(Adds election context, more comments)
By Duncan Miriri
NAIROBI, March 3 (Reuters) - Growth in Kenya’s private sector plateaued last month, data released on Friday showed, adding to the challenges for President Uhuru Kenyatta as he seeks re-election in August by touting his strong economic performance.
The Markit Stanbic Bank Kenya Purchasing Managers’ Index dropped to 50.1, a record low since the survey began in January 2014 and down from 52.0 in January. A reading above 50.0 marks growth.
Kenyatta is expected to run for re-election against his main rival Raila Odinga. But rising inflation and stagnating private sector growth have added to a list of problems that include corruption scandals and strikes by doctors and professors.
“Everybody is complaining. Everybody is hurting,” said John Mbadi, an opposition legislator who chairs Odinga’s party, blamimg the government’s fiscal policies for the slowdown.
“The level of domestic borrowing is too high. The government is crowding out the private sector from local financing,” Mbadi said.
Government officials were not immediately available for comment but have said the higher borrowing, which included a $2 billion Eurobond, will finance roads and a railway that will slash business costs and boost investment.
Kenyatta, the wealthy son of the country’s first president, has staked his re-election bid on strong infrastructure development and economic growth. Kenya’s GDP is forecast to be 5.9 percent last year, well above the average of 1.7 percent for sub-Saharan Africa.
Any slowdown could provide an opportunity for 72-year-old Odinga, a veteran of Kenyan politics, to attack Kenyatta’s record as presidential and parliamentary polls approach.
Odinga has said he may lead street protests if elections are rigged. Any hint of violence would scare investors, after political protests and ethnic violence killed more than 1,250 people following a disputed presidential election in December 2007.
So far, firms blame the slowdown on slower credit growth and a regional drought, not politics, Markit Stanbic’s survey found.
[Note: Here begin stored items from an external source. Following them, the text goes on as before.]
# Properties predicted by machine learning (not simulated directly)

## Cl6Cs2Po in Fm-3m
ML-r²SCAN+rVV10 results
remark: without LO-TO splitting
highest phonon wavenumber at q = 0 (without LO–TO splitting): 271 cm⁻¹

## AgRu2Y6 in Immm
ML-r2SCAN results
bulk modulus: 63 GPa

## NiBr2 in R-3m, Ni migration by the vacancy mechanism, charge: 2, path: the easiest
ML-r²SCAN+U+rVV10 on a learned potential's paths results
migration energy: 1.0 eV

## amorphous Sb30In7Se47S16
ML-r2SCAN results
remark: a learned potential made the glass
static relative permittivity: 26

## BiMg6Sb in P-6m2
ML-r2SCAN results
predicted band gap: 0.0 eV

## crystalline V3AlN4 on amorphous Al2O3
ML-r2SCAN results
remark: a learned potential made the glass
rigid work of separation: 1.4 J/m2

## HfNb6AlP2 in P-6m2, (11-20) surface
ML-r2SCAN results
E_surf: 2.2 J/m2

## W in Pm-3n, dilute Si dopant
ML-r2SCAN results
solution energy relative to the elemental solute: 0.2 eV

## monolayer h-BN on Fe(100)
ML-r²SCAN+rVV10 results
unrelaxed W_sep: 0.8 J/m2

## Sn in I41/amd, dilute W dopant
ML-r2SCAN results
solution energy relative to the elemental solute: 3.1 eV

## NiTi2O5 in C2/c
ML-r²SCAN+U results
predicted band gap: 2.7 eV

## ScZrVB6 in P-6m2
ML-r2SCAN results
plasma frequency ωp: 3.0 eV

## AsS6Sb3 in Pmn21
ML-r²SCAN+rVV10 results
effective mass of holes: 1.3 m₀

## Cu(I) alloy at 450 K
ML-r2SCAN results
free energy of grain boundary segregation: -1.3 eV

## La2Li6P7YZn3 in P63/mmc
ML-r²SCAN+rVV10 results
modulus of rigidity: 53 GPa

## amorphous Co72B18Bi10
ML-r2SCAN results
remark: a learned potential made the glass
gravimetric density: 9.0 g/cc

## non-crystalline TaBOx (Ta:B = 95:5)
ML-r²SCAN+rVV10 results
remark: a learned potential made the glass
formation energy per atom (E_form): -3.0 eV atom⁻¹

## Cu2Ni9Y(10-11) surface in R-3m
ML-RPBE results
RPBE Ead(OH): -0.9 eV

## Fe13Ge5Ta in P-1
ML-r²SCAN, quasi-harmonic to first order results
mean linear thermal expansion coefficient at 300 K from r2SCAN: 13 10⁻⁶/K

## non-crystalline Ga–Ge–Te (31 at.% Ga, 21 at.% Ge and 48 at.% Te)
ML-r²SCAN+D3 results
remark: a learned potential made the glass
formation energy per atom (ΔEf): -0.2 eV atom⁻¹

## Be2K2Na4O5 in P42/mnm
ML-r2SCAN results
predicted band gap: 3.0 eV

## amorphous Bi50P41Cu9 oxide
ML-r²SCAN with HSE06's shift results
remark: a learned potential made the glass; this method failed a lab check
predicted band gap energy by the Tauc method: 4.1 eV

## Ag2Gd2Np in I4/mmm
ML-r2SCAN results
modulus of rigidity: 24 GPa

## AgAu14Zn in P4/mmm
ML-r2SCAN results
plasma frequency ωp: 7.5 eV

Cs₃VO₂S₂ (Imm2, No. 44), Va_S
functional: ML-r²SCAN+rVV10 with HSE06 band edges
remark: further charges may be stable
donor level (+/0) above Ev: 2.48 eV

cubic MgO₂, N_O
functional: ML-r²SCAN with HSE06 band edges
remark: further charges may be stable
donor level (+/0) above Ev: 1.43 eV

RuTe2 (Pa-3), interstitial H
functional: ML-HSE06
remark: further charges may be stable
donor level (+/0) above Ev: 0.78 eV

AgAlP2S6 (P-31c), interstitial Al
functional: ML-DD-RSH-CAM
remark: further charges may be stable
donor level (+/0) above Ev: 2.64 eV

HgRh₂Se₄ (Fd-3m, No. 227), Eu_Hg
functional: ML-DD-RSH-CAM
remark: further charges may be stable
donor level (+/0) above Ev: 0.39 eV

InGaAlSb₃ (Imm2, No. 44), Sn_In
functional: ML-r²SCAN+rVV10 with HSE06 band edges
remark: further charges may be stable
donor level (+/0) above Ev: 0.93 eV

Mg₂ZnSeS₂ (Cmc2₁, No. 36), Te_Mg
functional: ML-HSE06
remark: further charges may be stable
donor level (+/0) above Ev: 1.35 eV

TeSe₅ (C2, No. 5), Br_Se
functional: ML-HSE06
remark: further charges may be stable
donor level (+/0) above Ev: 0.74 eV

Cu₂MoGaO₄ (P-3m1, No. 164), v_O
functional: ML-r²SCAN with HSE06 band edges
remark: further charges may be stable
donor level (+/0) above Ev: 0.50 eV

Rb₃GePSe₇ (P-1, No. 2), Br_Se
functional: ML-r²SCAN+rVV10 with HSE06 band edges
remark: further charges may be stable
donor level (+/0) above Ev: 1.12 eV

TlRe₃S₄Cl₂ (P-1, No. 2), v_S
functional: ML-r²SCAN+rVV10 with HSE06 band edges
remark: further charges may be stable
donor level (+/0) above Ev: 0.54 eV

C16H12N2O5Zn (P21), La on H's site
functional: ML-r²SCAN with HSE06 band edges
remark: further charges may be stable
donor level (+/0) above Ev: 2.35 eV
Learned estimates of DFT results for known or invented materials (not first-principles results)

With ML-r2SCAN+rVV10 with HSE06 band edges, we obtain for the rhombohedral CaSnF₆(011̄2)/cubic ZnGa₂O₄(100) heterointerface a VBO (CaSnF₆ relative to ZnGa₂O₄) of -2.46 eV.

Calculations on the cubic Mg₂Sn(110)/tetragonal Cu₂CdSnS₄(001) heterointerface with ML-r2SCAN+rVV10 with HSE06 band edges yield a VBO (Mg₂Sn relative to Cu₂CdSnS₄) of 0.98 eV.

Calculations on the cubic LiBr(100)/cubic AgCl(110) heterointerface with ML-r2SCAN+rVV10 with HSE06 band edges yield a VBO (LiBr relative to AgCl) of -0.68 eV.

With ML-r2SCAN+rVV10 with HSE06 band edges, we obtain for Fm-3m LiH(100) on F-43m GaSb(110) a VBO (LiH relative to GaSb) of -1.61 eV.

Calculations on the rhombohedral RbLuO₂(0001)/tetragonal ScVO₄(100) heterointerface with ML-r2SCAN+rVV10 with HSE06 band edges yield a VBO (RbLuO₂ relative to ScVO₄) of 3.11 eV.

With ML-r2SCAN+rVV10 with HSE06 band edges, we obtain for the orthorhombic PdP₂O₆(010)/tetragonal ZnSiAs₂(100) heterointerface a VBO (PdP₂O₆ relative to ZnSiAs₂) of -1.84 eV.

Calculations on the tetragonal BaZrN₂(001)/tetragonal Sr₄As₂O(001) heterointerface with ML-r2SCAN+rVV10 with HSE06 band edges yield a VBO (BaZrN₂ relative to Sr₄As₂O) of -0.59 eV.

With ML-r2SCAN+rVV10 with HSE06 band edges, we obtain for the rhombohedral KYS₂(101̄4)/cubic GaP(110) heterointerface a VBO (KYS₂ relative to GaP) of -1.04 eV.

Calculations on the cubic CsBr(110)/X₁-La₂SiO₅(100) heterointerface with ML-r2SCAN+rVV10 with HSE06 band edges yield a VBO (CsBr relative to La₂SiO₅) of 0.06 eV.

With ML-r2SCAN+rVV10 with HSE06 band edges, we obtain for the cubic CaO(100)/hexagonal LiO(0001) heterointerface a VBO (CaO relative to LiO) of -0.07 eV.

With ML-r2SCAN+rVV10 with HSE06 band edges, we obtain for the β-Lu₂Si₂O₇(110)/TiO₂(100) (P4₂/mnm) heterointerface a VBO (Lu₂Si₂O₇ relative to TiO₂) of -0.46 eV.

With ML-r2SCAN+rVV10 with HSE06 band edges, we obtain for the orthorhombic Zn₂SnO₄(010) [spinel (110)]/orthorhombic GeS(001) heterointerface a VBO (Zn₂SnO₄ relative to GeS) of -2.15 eV.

Private sector credit growth started weakening at the end of 2015 after the central bank toughened supervision. It plummeted to 4.3 percent in December 2016 from 17.8 percent the previous year, the central bank said. The government targets double-digit growth.
A government cap on banks’ lending rates last September worsened the credit squeeze as banks shunned risky lending.
The drought has also hit consumers. Crops withered and livestock perished after the last rains failed, leaving 2.7 million needing food aid. Last month annual inflation jumped to 9.04, driven by soaring food costs. Now rising oil prices could drive it still higher.